Data collected by the US Department of Energy’s Energy Information Administration (EIA) indicate that Kuwait’s crude deliveries to the United States exceeded 450,000 barrels per day (bpd) in the latter half of 1993. In October 1993, US imports of Kuwaiti crude hit a peak of 526,000 bpd.

Kuwait gradually slipped to tenth on the US list of top crude suppliers. US imports of Kuwaiti crude dropped more than 50% over five years from 303,000 bpd in 2012 to 144,000 bpd last year.

EIA tracking showed that US imports of Kuwaiti crude averaged approximately 102,000 bpd in the first seven months of 2018. However, it was the 4-week period that ended September 28 that showed zero imports of Kuwaiti crude and caught people’s attention.

Subsequent EIA tabulations covering 4-week periods for October 5, October 12 and October 19 indicate a modest return of Kuwaiti oil, with an average of 35,000 bpd.

State oil firm Kuwait Petroleum Corporation called reports of zero exports to the United States “inaccurate and [they] do not explain the implications of a reduction in the rate of exports between the two countries.”

The Kuwaitis understandably may not have wanted public attention being paid to the loss of Kuwaiti crude in the United States, temporary as it may have been.

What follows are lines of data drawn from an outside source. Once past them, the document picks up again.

Crystal	Symmetry	Method	Result
Cs2PbCd2S4	C2/m, no. 12	r2SCAN+rVV10	minimum Cd–S interatomic distance 2.47 Å; minimum Pb–S interatomic distance 2.98 Å; minimum Cs–S interatomic distance 3.54 Å
Cs2PtH4	P42/mnm, no. 136	r²SCAN	minimum Pt–H interatomic distance 1.65 Å; minimum Cs–H interatomic distance 3.15 Å
Sr4Cu2Zn3	C2/m, no. 12	r²SCAN	minimum Cu–Zn interatomic distance 2.53 Å; minimum Sr–Cu interatomic distance 3.06 Å
SrZnBi2	Pnma	r2SCAN+rVV10	minimum Zn–Bi interatomic distance 2.85 Å; first-neighbor distance r(Bi–Bi) 3.08 Å; minimum Sr–Bi interatomic distance 3.45 Å
Zr2TiRh2In3	Amm2, no. 38	r²SCAN	minimum Ti–Rh interatomic distance 2.69 Å; minimum Zr–Rh interatomic distance 2.76 Å; minimum Rh–In interatomic distance 2.85 Å
HfNb(PO4)3	R3c	r²SCAN	minimum P–O interatomic distance 1.51 Å; minimum Nb–O interatomic distance 1.95 Å; minimum Hf–O interatomic distance 2.04 Å
CuReBr6	C2/m, no. 12	r2SCAN+rVV10	minimum Cu–Br interatomic distance 2.46 Å; minimum Re–Br interatomic distance 2.47 Å
Li4Au2InAl	P-4m2	r²SCAN	minimum Au–Al interatomic distance 2.65 Å; minimum Li–Au interatomic distance 2.65 Å; first-neighbor distance r(Li–Li) 2.69 Å; minimum Li–In interatomic distance 2.80 Å
TbHoNCl3	C2/m	r2SCAN+rVV10	minimum Ho–N interatomic distance 2.21 Å; minimum Tb–N interatomic distance 2.29 Å; minimum Ho–Cl interatomic distance 2.72 Å; minimum Tb–Cl interatomic distance 2.76 Å
MnPd3Cu2	Cmmm	r²SCAN	minimum Pd–Cu interatomic distance 2.58 Å; minimum Mn–Pd interatomic distance 2.62 Å
V2CrAl	P4/mmm, no. 123	r²SCAN	minimum V–Cr interatomic distance 2.56 Å; minimum V–Al interatomic distance 2.68 Å
Pd3CuS	P21, no. 4	r²SCAN	minimum Cu–S interatomic distance 2.26 Å; minimum Pd–S interatomic distance 2.33 Å
strontium orthogermanate	I4/mmm, no. 139	r²SCAN	minimum Ge–O interatomic distance 1.90 Å; minimum Sr–O interatomic distance 2.49 Å
Yb6Cl13	C2/c, no. 15	r²SCAN	minimum Yb–Cl interatomic distance 2.70 Å
Y3Mg3PdCuZn	P-6	r²SCAN	minimum Mg–Cu interatomic distance 2.70 Å; minimum Mg–Zn interatomic distance 2.91 Å; minimum Mg–Pd interatomic distance 2.95 Å; minimum Y–Pd interatomic distance 2.98 Å
Ti6AlSb2	P-62m, no. 189	r²SCAN	minimum Ti–Al interatomic distance 2.54 Å; minimum Ti–Sb interatomic distance 2.76 Å
Ca2IrPt3Ga4	P-4m2, no. 115	r²SCAN	minimum Pt–Ga interatomic distance 2.48 Å; minimum Ir–Ga interatomic distance 2.49 Å; minimum Ca–Ga interatomic distance 3.21 Å
La6RuSe5	C2/m	r2SCAN+rVV10	minimum La–Ru interatomic distance 2.87 Å; minimum La–Se interatomic distance 3.05 Å
Rb6SiF12	R-3, no. 148	r²SCAN	minimum Si–F interatomic distance 1.70 Å; first-neighbor distance r(F–F) 2.33 Å; minimum Rb–F interatomic distance 2.70 Å
Sr5InSe6	C2/m	r2SCAN+rVV10	minimum In–Se interatomic distance 3.04 Å; minimum Sr–Se interatomic distance 3.09 Å
Ru2AlSn	Fm-3m, no. 225	r²SCAN	minimum Ru–Al interatomic distance 2.68 Å; minimum Ru–Sn interatomic distance 2.68 Å
Pb4Pt2Sb2O13	Imm2, no. 44	r²SCAN	minimum Sb–O interatomic distance 1.98 Å; minimum Pt–O interatomic distance 2.01 Å; minimum Pb–O interatomic distance 2.29 Å
BaLaCuSi3	Fmmm	r²SCAN	minimum Cu–Si interatomic distance 2.34 Å; first-neighbor distance r(Si–Si) 2.35 Å; minimum La–Si interatomic distance 3.25 Å; minimum Ba–Cu interatomic distance 3.34 Å
C10H12INO6S	P1, no. 1	r2SCAN+rVV10	minimum O–I interatomic distance 1.81 Å
Mg5Ag4	P63/mcm, no. 193	r²SCAN	minimum Mg–Ag interatomic distance 2.75 Å; first-neighbor distance r(Mg–Mg) 2.88 Å
CsInSiO4	Imm2, no. 44	r²SCAN	minimum Si–O interatomic distance 1.61 Å; minimum In–O interatomic distance 2.01 Å; minimum Cs–O interatomic distance 3.14 Å
NaAgPuCl5	C2/c	r2SCAN+U	minimum Ag–Cl interatomic distance 2.57 Å; minimum Na–Cl interatomic distance 2.69 Å; minimum Pu–Cl interatomic distance 2.71 Å
Sc3Ni5Ga6	Pmmn, no. 59	r²SCAN	minimum Ni–Ga interatomic distance 2.39 Å; first-neighbor distance r(Ni–Ni) 2.47 Å; minimum Sc–Ni interatomic distance 2.75 Å; minimum Sc–Ga interatomic distance 2.77 Å
Sc2Mn3Rh	P63/mmc	r²SCAN	first-neighbor distance r(Mn–Mn) 2.56 Å; minimum Mn–Rh interatomic distance 2.62 Å; minimum Sc–Rh interatomic distance 3.03 Å
FeNiP6	C2/m, no. 12	r²SCAN	minimum Fe–P interatomic distance 2.19 Å; first-neighbor distance r(P–P) 2.24 Å; minimum Ni–P interatomic distance 2.25 Å
La2ZnIn	P4/mmm	r²SCAN	minimum La–Zn interatomic distance 3.25 Å; minimum La–In interatomic distance 3.44 Å
BaPdAl3	I4mm	r²SCAN	minimum Pd–Al interatomic distance 2.58 Å; minimum Ba–Al interatomic distance 3.38 Å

For decades, the reasoning for dedicated oil sales to the United States for Gulf producers such as Kuwait and Saudi Arabia has been politically motivated as much as economically driven. By keeping the oil flowing consistently to the US market, Gulf states felt a measure of security that Washington would be quick to militarily intervene should a crisis arise.

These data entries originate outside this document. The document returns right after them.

Simulation summary

When a neutral Zr vacancy in HfZrCS (R3m) (28-atom cell) is calculated with PBEsol, the electronic density of states near the Fermi level (within about 0.4 eV) is 0.267 states/eV per atom.
When the (010) surface of CaScCuSe3 (P21/m) (7.7 Å film) is calculated with HISS, the E_vac − E_VBM is 6.0 eV.
We ran rVV10 on an atomically thin sheet of Ga₂Se₃ (C2/m) (1 ML) and found that its direction-averaged hole mass mh (harmonic mean) is 0.378 m0.
When Sn2NiF6 (P-3) is calculated with HSE03, the largest atomic spin magnetic moment is 1.802 Bohr magnetons.
We ran r2SCAN+SOC on a lead dopant on a gallium site (2-fold site) in SrNi₂Ga₉ (P6/mmm) (substituted fraction x = 1/18) and found that its electronic density of states near the Fermi level (within about 0.4 eV) is 0.351 states/eV per atom.
We ran HSE06 on the (001) surface of SrSnF6 (Fm-3m) (8.7 Å film) and found that its calculated electronic band gap is 7.7 eV.
When a neutral Cu vacancy in MgCu6O8 (Fm-3m) (30-atom cell, from the pure elements) is calculated with PET-OMAD-S (machine-learned potential), the ΔEf is 2.5 eV.
We ran r2SCAN on a fluorine dopant on a sulfur site in NbS (P3̄m1) (substituted fraction x = 1/18) (remark: doubtful: a label or description may not fit the structure that was computed) and found that its ⟨d⟩ from the doped site to its 6 NNs is 2.619 angstrom.
When Mo4InGeC2 (P-6m2) is calculated with r2SCAN, the a-axis length is 3.135 angstrom and the lattice parameter c is 13.12 angstrom.
We ran PBEsol on a neutral missing tin atom in Rb₂CdSn (Cmcm) (32-atom supercell) (remark: doubtful: the moment doesn't fit the electron count, so bands are partly filled on this k-mesh) and found that its net spin magnetic moment per cell is 0.717 Bohr magnetons and its largest atomic spin magnetic moment is 0.030 Bohr magnetons.
We ran PBEsol on a neutral zirconium-on-cobalt antisite defect in Zr₂Co₆B (Fm3̄m) (36-atom supercell) and found that its electronic density of states near the Fermi level (within about 0.4 eV) is 0.756 states/eV per atom, its degree of spin polarisation around EF is -12.81 %, its net spin magnetic moment per cell is 4.347 Bohr magnetons and its largest atomic spin magnetic moment is 0.348 Bohr magnetons.
We ran r2SCAN on a SnO₂(001) slab (Pnma) (11.3 Å thin film) and found that its E_vac − E_CBM is 6.4 eV. Experiment gives SnO2 (P42/mnm) an electron affinity of 4.8 eV.
We ran r2SCAN on a LaScPd₂(110) slab (P4/mmm) (7.2 Å thin film) and found that its surface energy is 0.9 J/m^2.
When HfCrP (P6̄2m) is calculated with PBEsol, the lowest Γ-point phonon frequency excluding acoustic modes (imaginary reported as negative) is 113.2 cm^-1.
We ran LDA on an InBiTe(010) slab (Pnma) (4.4 Å thin film) and found that its workfunction is 4.9 eV.
We ran LDA on neutral interstitial sulfur in Na₂Nb₂Se₃S (P3m1) (vs. pure elements, 32 atoms/cell) (remark: doubtful: it includes the strain energy of another functional's geometry) and found that its ΔEf is 1.2 eV.
We ran r2SCAN on a neutral tellurium-on-indium antisite defect (site 1 of 2) in La₂YIn₃Te₆ (C2/m) (vs. pure elements, 36 atoms/cell) and found that its ΔEf is 1.1 eV.
We ran SevenNet-l3i5 (machine-learned potential) on a neutral palladium-on-cobalt antisite defect (next to 11 Co and 1 Pd) in Co₈Pd (I4/mmm) (Pd-rich limit, 27-atom supercell) and found that its ΔEf is 0.5 eV.
When Sb substituting for Si in LiGaSi2O6 (C2/c) (1 in 8) is calculated with r2SCAN+D3(BJ), the energy of substitution is 7.0 eV.
We ran r2SCAN on a neutral In vacancy (site 1 of 2) in In2NAs (Pmc21) (32-atom cell) and found that its electronic density of states near the Fermi level (within about 0.4 eV) is 0.296 states/eV per atom.
We ran WC on LiCu2TaSeS3 (Cm) (remark: doubtful) and found that its direction-averaged hole mass mh (harmonic mean) is 0.823 m0.
When Sr2SeBr2 (R-3m) is calculated with PET-OMat-S+D3(BJ) (machine-learned potential), the elastic stiffness coefficient c44 is 9.22 GPa and the ν_VRH is 0.265.
When a zinc dopant on a gallium site in Fe₄Ir₂GaGe (P4̄m2) (substituted fraction x = 1/4) is calculated with PBEsol+DMFT, the long-time d-shell moment in the paramagnet (maximum over sites) is 2.556 Bohr magnetons and the largest unscreened (instantaneous) d-shell local moment is 2.767 Bohr magnetons.
When Mg₄SiGe₃P₂As₆ (P1) is calculated with HSE06, the calculated electronic band gap is 1.9 eV.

Saudi Arabia diligently worked for decades to maintain its position as the top crude supplier to the United States. Riyadh regularly sent more than 1.5 million bpd to the US market before deciding in the mid-2000s to focus on the more lucrative Asian market and opt for being merely one of the top crude sellers to the United States.

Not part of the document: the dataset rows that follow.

* orthorhombic Sr₄HgSi (space group Pmn2₁, No. 31): DFT (r2SCAN) largest atom-resolved magnetic moment 0.20 Bohr magnetons, saturation magnetic polarisation J_s 0.00 T, Fermi-level spin polarization magnitude 0.00 %, ferromagnetic stabilization energy relative to the lowest competing magnetic order -40 meV per magnetic atom
* CsMgI3 (space group P63/mmc): r²SCAN+rVV10 cell volume per atom 40 Å3/atom
* Sc7ZrO4 (space group P1): DFT (r2SCAN) cell volume per atom 16 Å3/atom
* InWO4 (space group P-3m1): DFT (r2SCAN) elastic shear modulus 17 GPa, Young's modulus (Y) 45 GPa
* trigonal YHfONTe (space group P-3m1, No. 164): DFT (r2SCAN) cell volume per atom 18 Å3/atom
* tetragonal Na₂As (space group I4/mcm, No. 140): DFT (r2SCAN) net magnetic moment μ 0.0 μ_B/atom
* tetragonal YAg₃OBr₄ (space group P4/nmm, No. 129): DFT (r2SCAN) crystal density 5.99 g/cc, energy relative to the most stable decomposition products 19 meV per atom, atomisation energy per atom 3.68 eV atom⁻¹
* rhombohedral Y₆SbS₆ (space group R-3, No. 148): DFT (r2SCAN) bulk modulus B 73 GPa
* trigonal K₂LiCoH₆ (space group P-3m1, No. 164): r²SCAN+rVV10 net magnetic moment μ 0.0 μ_B/atom
* tetragonal Ni₄MnO₅ (space group I4/m, No. 87): r²SCAN+U cell volume per atom 9 Å3/atom
* hexagonal Mg₃InB₄ (space group P-6m2, No. 187), spin-orbit: if heavy: anisotropic Eliashberg theory in r²SCAN anisotropic Eliashberg T_c (r2SCAN, with any spin-orbit correction) 9.2 K
* ZnO (space group P42/mnm), temperature: 300: Boltzmann equation in PET-MAD, on a structure that the potential relaxed and DFT didn't mean phonon thermal conductivity κ_ph at room temperature from the Peierls-Boltzmann equation with a learned interatomic potential 28.46 W m-1 K-1, lattice thermal conductivity along the most conductive direction at room temperature from the Boltzmann transport equation with a machine-learned potential 33.30 W m-1 K-1, Boltzmann-transport lattice thermal conductivity κ_l along the poorest-conducting direction at room temperature from a machine-learned force field 26.05 W m-1 K-1, ratio of largest to smallest principal lattice thermal conductivity at room temperature from the phonon Boltzmann equation with a machine-learnt potential 1.28, κ_L,avg (300 K, isotopically pure, BTE, MLIP) 30.57 W m-1 K-1, MLIP-predicted mean relative line width of the phonon modes at room temperature from the Peierls-Boltzmann equation 1.40 % [observed: ZnO (P63mc): thermal conductivity 0.6 W/(cm K), or 60 W/(m K)]
* cubic LiTaOsSi (space group F-43m, No. 216): hybrid DFT (HSE06) net magnetic moment μ 0.0 μ_B/atom
* orthorhombic Ti₃W₂ReSi₁₂ (space group C222, No. 21), gap: HSE06, wavelength: 365, period: 100, width: 30, height: 135: Meep, on r²SCAN wire-grid extinction ratio (ER) at λ = 365 nm 56.9 dB, wire-grid polarizer transmittance at 365 nm 61 %
* rhombohedral GaSn₂VO₆ (space group R3, No. 146): DFT (r2SCAN) (remark: the magnetic order is undecided) net magnetic moment μ 0.2 μ_B/atom
* orthorhombic Ca₂Te₅Cl₂ (space group Cmcm, No. 63): rev-vdW-DF2 cell volume per atom 29 Å3/atom
* cubic VCrAl₂ (space group Fm-3m, No. 225): r²SCAN, Reuss's bound at 300 K B_R (300 K, r2SCAN) 108.5 GPa
* orthorhombic Sc₃GeTe₂ (space group Immm, No. 71), spin-orbit: if heavy: the Boltzmann equation for a metal (on r²SCAN's electron-phonon coupling, with PBEsol's spin-orbit correction) phonon-limited electrical resistivity at room temperature (r2SCAN, including any spin-orbit correction) 26.51 micro-ohm cm, minimum over directions of the phonon-limited resistivity ρ at room temperature (r2SCAN, with SOC correction if any) 23.20 micro-ohm cm, ratio of worst-direction to best-direction resistivity in r2SCAN, after any SOC correction 1.40, r2SCAN electron mean free path at room temperature, including any spin-orbit correction 8.6 nm, electron momentum relaxation time at room temperature (Drude model) 15.8 fs, r2SCAN square-wire resistivity ρ (w = 8 nm, T = 300 K, any SOC correction included) 36.1 micro-ohm cm
* rhombohedral Si₄BC₄P (space group R3m, No. 160): DFT (r2SCAN) crystal density 3.17 g/cc, energy relative to the most stable decomposition products 63 meV per atom, atomisation energy per atom 6.14 eV atom⁻¹
* orthorhombic YCuO₂ (space group Pnnm, No. 58), temperature: 300: Boltzmann equation in the hybrid HSE06 orientation-averaged phonon thermal conductivity at room temperature calculated with the HSE06 hybrid functional 5.8 W m-1 K-1, smallest eigenvalue of κ_lat (HSE06, phonon BTE, T = 300 K) 4.92 W m-1 K-1, ratio of largest to smallest principal lattice thermal conductivity at room temperature from the phonon Boltzmann equation at the HSE06 level 1.30, mean relative phonon linewidth at room temperature (BTE, HSE06) 3.04 %, fractional contribution of the wave-like channel to κ_ph at room temperature (BTE, HSE06 force constants) 4.69 %
* rhombohedral Ge₄O₃F₉ (space group R3, No. 146): r²SCAN+rVV10 elastic shear modulus 38 GPa, Young's modulus (Y) 92 GPa
* YSbS3 (space group Pnma): HSE06+D3 calculated minimum direct energy gap 1.89 eV, crystal density 4.73 g/cc, energy relative to the most stable decomposition products 45 meV per atom
* trigonal ordered Mg₂.₅Zn₀.₅Sb₂ (space group P3m1, No. 156), temperature: 300, bands: hse06, carriers: electrons, doping: 19: strained cells' stresses (r²SCAN) longitudinal elastic constant supplied to AMSET 77 GPa
* orthorhombic Mg₂TiS₄ (space group Cmmm, No. 65): rev-vdW-DF2 cell volume per atom 19 Å3/atom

Kuwait, which has a crude production capacity of around 3.15 million bpd, also shifted its export strategy to favour the oil-hungry Asian markets as its capacity grew in recent years. Last year, approximately 80% of Kuwait’s crude exports were shipped to Asian customers, with the remaining 20% split between Europe and the United States.

Several factors likely influenced the slide in US imports of Kuwaiti crude. Thanks to the sustained boom in domestic output, US net oil imports have been falling. The EIA predicted that the country’s net imports will fall a further 60% this year compared to 2017 to the lowest levels since 1958.

US refineries still require imports of heavy crude but a supplier such as Kuwait is facing stiffer competition from exporters closer to the US market.

Though the United States has been exporting crude to Asia, market economics provide more incentive for Asian buyers to look for less costly alternatives from Kuwait and other suppliers. Several of Iran’s Asian customers reduced or stopped purchases of Iranian crude prior to the November 4 imposition of US sanctions targeting Tehran’s oil, opening supply gaps that Kuwait has helped plug.

While Kuwait’s crude exports to the United States, which never were substantial, have significantly declined, they are unlikely to end completely. If nothing else, the Kuwaitis wish to ensure that this important economic connection to Washington remains. However, the diminished role of US imports of Kuwaiti oil suggests that the Gulf producer is more focused on the bottom line than about a theoretical guarantee of US security.